Now we can turn from the negative to the positive statement, and observe what St. Paul says of the new privileges of the once heathen converts. He pictures them under four metaphors, each describing a social state.
(1) They are citizens in the holy state, the commonwealth of the people consecrated to God—citizens with full rights, and no longer strangers or unenfranchised residents (sojourners).
(2) More intimately still, they belong to the family or household of God.
(3) They are being built all together into a sanctuary for God to dwell in—a holy structure of which the foundation stones are the apostles, and the Christian prophets who were their companions; and of which the corner-stone, determining the lines of the building and compacting it into one, is Jesus Christ, according to the word of God by Isaiah, 'Behold I lay in Zion for a foundation stone, a tried stone, a precious corner stone of sure foundation.'
(4) But the metaphor of the building passes into the metaphor of the growing plant. Christ is, as St.
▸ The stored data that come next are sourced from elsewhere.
Calculated properties

| Crystal | Symmetry | Case | measured | Functional | Remark | Result |
|---|---|---|---|---|---|---|
| cubic perovskite lanthanum aluminum oxide | - | - | LaAlO3 (R-3c): band gap = 5.6 eV (single crystal, optical measurement) | PBE | - | calculated minimum direct band gap 3.648 eV |
| CuPS2 | Pnma, no. 62 | - | - | optB88-vdW | - | calculated minimum direct band gap 0.382 eV |
| chalcopyrite lithium indium ditelluride | - | +1.5% equibiaxial strain in (001) | unstrained LiInTe2 (chalcopyrite, I-42d): band gap = 1.46 eV | HSE06 | - | calculated minimum direct band gap 2.100 eV |
| zirconium titanate (ZrTiO4) | P4/mmm, no. 123 | - | ZrTiO4 (alloy, Pbcn): band gap = 3.65 eV (diffuse reflectance at room temperature) | HSEsol | - | calculated minimum direct band gap 2.915 eV |
| magnesium monoxide (MgO) | Fm-3m, no. 225 | - | band gap = 7.6 eV | PBE0@PBE | - | calculated minimum direct band gap 6.915 eV |
| CdCa5O6 | Cm, no. 8 | - | - | LDA | - | calculated minimum direct band gap 2.383 eV |
| half-Heusler PtTiGe | - | uniaxially strained by +2.4% along [001] | - | r2SCANh | - | calculated minimum direct band gap 2.431 eV |
| GaInTe2 | P3m1, no. 156 | - | - | HSE03 | - | calculated minimum direct band gap 0.573 eV |
| Zn4TeSe3 | P-43m, no. 215 | - | - | HSE06@PBE | - | calculated minimum direct band gap 2.051 eV |
| Zr2SrBaO6 | Amm2, no. 38 | - | - | HSE06 | - | calculated minimum direct band gap 5.188 eV |
| yttrium orthochromite (YCrO3) | R-3c, no. 167 | - | YCrO3 (orthorhombic perovskite, Pnma): ordered moment = 2.45 μB (for Cr, 12 K, neutron powder diffraction) | B3LYP | - | calculated minimum direct band gap 4.478 eV; maximum local spin moment 2.366 μB |
| GaSc4YN6 | Cmmm, no. 65 | - | - | HSE03 | - | calculated minimum direct band gap 1.235 eV |
| ZnMgAl4O8 | F-43m, no. 216 | -2% equibiaxial strain in (111) | - | HSE06@PBE | - | calculated minimum direct band gap 6.309 eV |
| YNbO4 | I-4m2 | at 12 GPa | YNbO4 (C2/c): optical gap = 4.4 eV (at an unstated temperature, from Tauc plots of transmittance, on a single crystal) | HSE06@PBE | - | calculated minimum direct band gap 4.419 eV |
| naquite (iron monosilicide) | - | - | smallest direct gap = 0.07 eV (cubic FeSi (B20), single crystal, 7 K, spectroscopic ellipsometry) | GW (G0W0@PBEsol) | doubtful: the step to a band edge, which was taken from another method's bands, may not hold here | calculated minimum direct band gap 0.187 eV |
| trigonal caesium antimony chloride | P321, no. 150 | at p = 2 GPa | Cs3Sb2Cl9 (orthorhombic beta phase, Pnma) at ambient pressure: optical gap = 2.98 eV (UV-vis diffuse reflectance) | HSE06@PBE | - | calculated minimum direct band gap 2.725 eV |
| germanium oxide (GeO2) | C2221, no. 20 | +2% equibiaxial strain in (001) | unstrained GeO2 (rutile, P42/mnm): band gap = 4.68 eV (10 K, optical absorption) | r2SCAN | - | calculated minimum direct band gap 4.116 eV |
| Al3YLa2O9 | P4/mmm, no. 123 | - | - | PBEsol | - | calculated minimum direct band gap 3.459 eV |
| AlInPSb | Pmm2, no. 25 | - | - | GLLB-SC | - | calculated minimum direct band gap 0.772 eV |
| lutetium dititanate (Lu2Ti2O7) | Fd-3m, no. 227 | cell parameters taken from Lu2Hf2O7 | - | HSE06 | - | calculated minimum direct band gap 4.132 eV |
| NbTaLi2O6 | C2, no. 5 | uniaxially strained by +1.2% along [010] | - | HSE06@PBE | - | calculated minimum direct band gap 5.830 eV |
| GeSi2N4 | Pm, no. 6 | -3% equibiaxial strain in (100) | - | GFN1-xTB (tight binding) | - | calculated minimum direct band gap 4.159 eV |
| Ti2ZrHfO8 | Pmm2, no. 25 | - | - | r2SCAN | - | calculated minimum direct band gap 2.701 eV |
| Ga5P2As3 | Imm2, no. 44 | uniaxially strained by -1% along [010] | unstrained GaAs0.6P0.4 (alloy, F-43m): band gap = 1.91 eV (300 K) | PBEsol+D3 | - | calculated minimum direct band gap 1.020 eV |
| Cu3NbSe2S2 | Cmm2 | - | - | MS2 | - | calculated minimum direct band gap 2.028 eV |
| Al2B2N3P | Pmm2 | - | - | GW (G0W0@PBEsol) | - | calculated minimum direct band gap 2.310 eV |
| antimony(III) selenide (Sb2Se3) | - | sheet, +1% in-plane biaxial strain | - | PBEsol+D3 | - | calculated minimum direct band gap 0.812 eV |
| Ti2CaBaO6 | Pmm2, no. 25 | cell parameters taken from BaSrTi2O6 | - | PBEsol+U | - | calculated minimum direct band gap 2.536 eV |
| Mo2S3Se | Pmn21, no. 31 | - | - | r2SCAN+rVV10 | - | calculated minimum direct band gap 1.420 eV |
| Sr2BaPAs | P4mm, no. 99 | - | - | PBE | - | calculated minimum direct band gap 1.256 eV |
| SnGeO3 | C2/m, no. 12 | +0.75% equibiaxial strain in (001) | - | PBE0@PBE | - | calculated minimum direct band gap 2.378 eV |
| SnSi4C5 | P3m1, no. 156 | [0001] axis strained by +2%, remaining dimensions unchanged | - | WC | - | calculated minimum direct band gap 2.284 eV |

Peter says, 'a living stone[[3]].' He not only determines the lines of the spiritual structure, but He pervades the whole of it as a presence and spirit, so that every other human 'stone' is also alive and growing with His life.
So then ye are no more strangers and sojourners, but ye are fellow-citizens with the saints, and of the household of God, being built upon the foundation of the apostles and prophets, Christ Jesus himself being the chief corner stone; in whom each several building, fitly framed together, groweth into a holy temple in the Lord; in whom ye also are builded together for a habitation of God in the Spirit.
These are indeed metaphors expressive of glorious realities, which have no doubt become dulled in meaning through a conventional Christianity, which involves no sacrifice and therefore attains no sense of blessedness, but which a little meditation may easily restore to something of their original freshness.